GREGOR MACGREGOR'S Letters and Press Releases
Sunday, August 12, 2001
Only 19% of Non-Voters Would Have Voted for Us
The recent BBC survey highlights the work that the party must do to become electable. It shows that only 19% of those who did not vote at the last General Election would have voted Conservative. All too often people on the doorstep were not prepared to commit to voting Conservative or any other party.
There is a belief in the party that all we should do is to work harder and all these people will come out to vote and win the next election for the Conservatives. This survey confounds this view, with 53% of non-voters indicating Labour as their preference.

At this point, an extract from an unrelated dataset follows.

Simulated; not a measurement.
{"formula": "CsRbSiSe2S", "space_group": "C2/m", "property": "electric field gradients and quadrupole couplings", "method": {"name": "r²SCAN+rVV10", "program": "dft", "known_error": "In our tests on 74 crystals, 83 quadrupole couplings of various elements lay typically 10% from the measured ones, and within 25% four times in five, though small ones can be far off."}, "notes": ["The gradients are for atoms at rest. Vzz is the tensor's principal value of largest size. A coupling is the size of eQVzz/h, for the isotope's tabulated quadrupole moment Q (Stone, IAEA, INDC(NDS)-0833, 2021). A site's number counts its element's sites in the structure's order.", "The remaining notes are on the crystal's structure and ground state.", "The gap in r²SCAN+rVV10 is typically 20 to 30% too narrow, by our tests."], "caution": "Some of these results are doubtful; see the notes after them.", "structure": {"cell": {"a": 13.957, "b": 7.126, "c": 10.135, "beta": 127.42}, "sites": [["Cs", "4i", 0.2093, 0, 0.8199], ["Rb", "4i", 0.4203, 0, 0.6477], ["Si", "4i", 0.1131, 0, 0.1762], ["Se", "4i", 0.1101, 0, 0.3921], ["Se", "4i", 0.2952, 0, 0.2373], ["S", "4g", 0, 0.2273, 0]], "relaxed_in": "r²SCAN+rVV10", "starting_structure": "a calculated one from the Open Quantum Materials Database"}, "values": {"sites": {"Cs": {"Vzz_1e21_V_per_m2": 4.86, "asymmetry": 0.85, "isotope": "133Cs", "quadrupole_coupling_size_MHz": 0.403, "highest_NQR_line_MHz": 0.08}, "Rb": {"Vzz_1e21_V_per_m2": 3.04, "asymmetry": 0.02, "Vzz_axis": "at 39° to its shortest bond (to Se)", "isotope": "87Rb", "quadrupole_coupling_size_MHz": 9.8, "highest_NQR_line_MHz": 4.9}, "Si": {"Vzz_1e21_V_per_m2": -2.91, "asymmetry": 0.83}, "Se1": {"Vzz_1e21_V_per_m2": 30.0, "asymmetry": 0.18}, "Se2": {"Vzz_1e21_V_per_m2": 29.7, "asymmetry": 0.13}, "S": {"Vzz_1e21_V_per_m2": -12.3, "asymmetry": 0.56, "isotope": "33S", "quadrupole_coupling_size_MHz": 20.6, "highest_NQR_line_MHz": 10.8}}}, "ground_state": {"method": "r²SCAN+rVV10", "program": "dft", "energy_above_hull_meV_per_atom": 0, "magnetic_order": "none"}, "notes_on_the_results": {"notes": ["Where the asymmetry is near 1, Vzz's sign and axis say little."]}, "run_times": {"this_property": ["r²SCAN+rVV10 single point with electric field gradients (12 atoms, 108 k-points): 18 s on 16 vCPUs (Intel Xeon)."]}}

It is now clear that they would not have voted Conservative even if they had bothered to vote. They felt that we were too right wing, too anti-Europe and too interested in running a campaign against asylum seekers.
Conservatives must now ask the question; "what sort of Conservative Party do we want?"
In the past, the Conservative Party has always seen itself as the party of government. It has adopted policies, which appeal to the broadest spectrum of the electorate. It has not been dogmatic. In short it has been a broad church and not a narrow sect.
In this coming leadership vote, Conservatives have to look for an image and a set of policies that appeal to the majority of voters. People who are not Socialist and who believe in keeping what is good about Britain. Tolerance, Independence of Spirit, Rule of Law, Free Enterprise, Protection of the Environment and Equality of Opportunity, both in Education and Health are all things that most of us feel strongly about.
We must look for policies that appeal to people in these areas. We must therefore not just appeal to core Conservative voters, who want policies in other areas. The last election proved that this tactic is a recipe for disaster.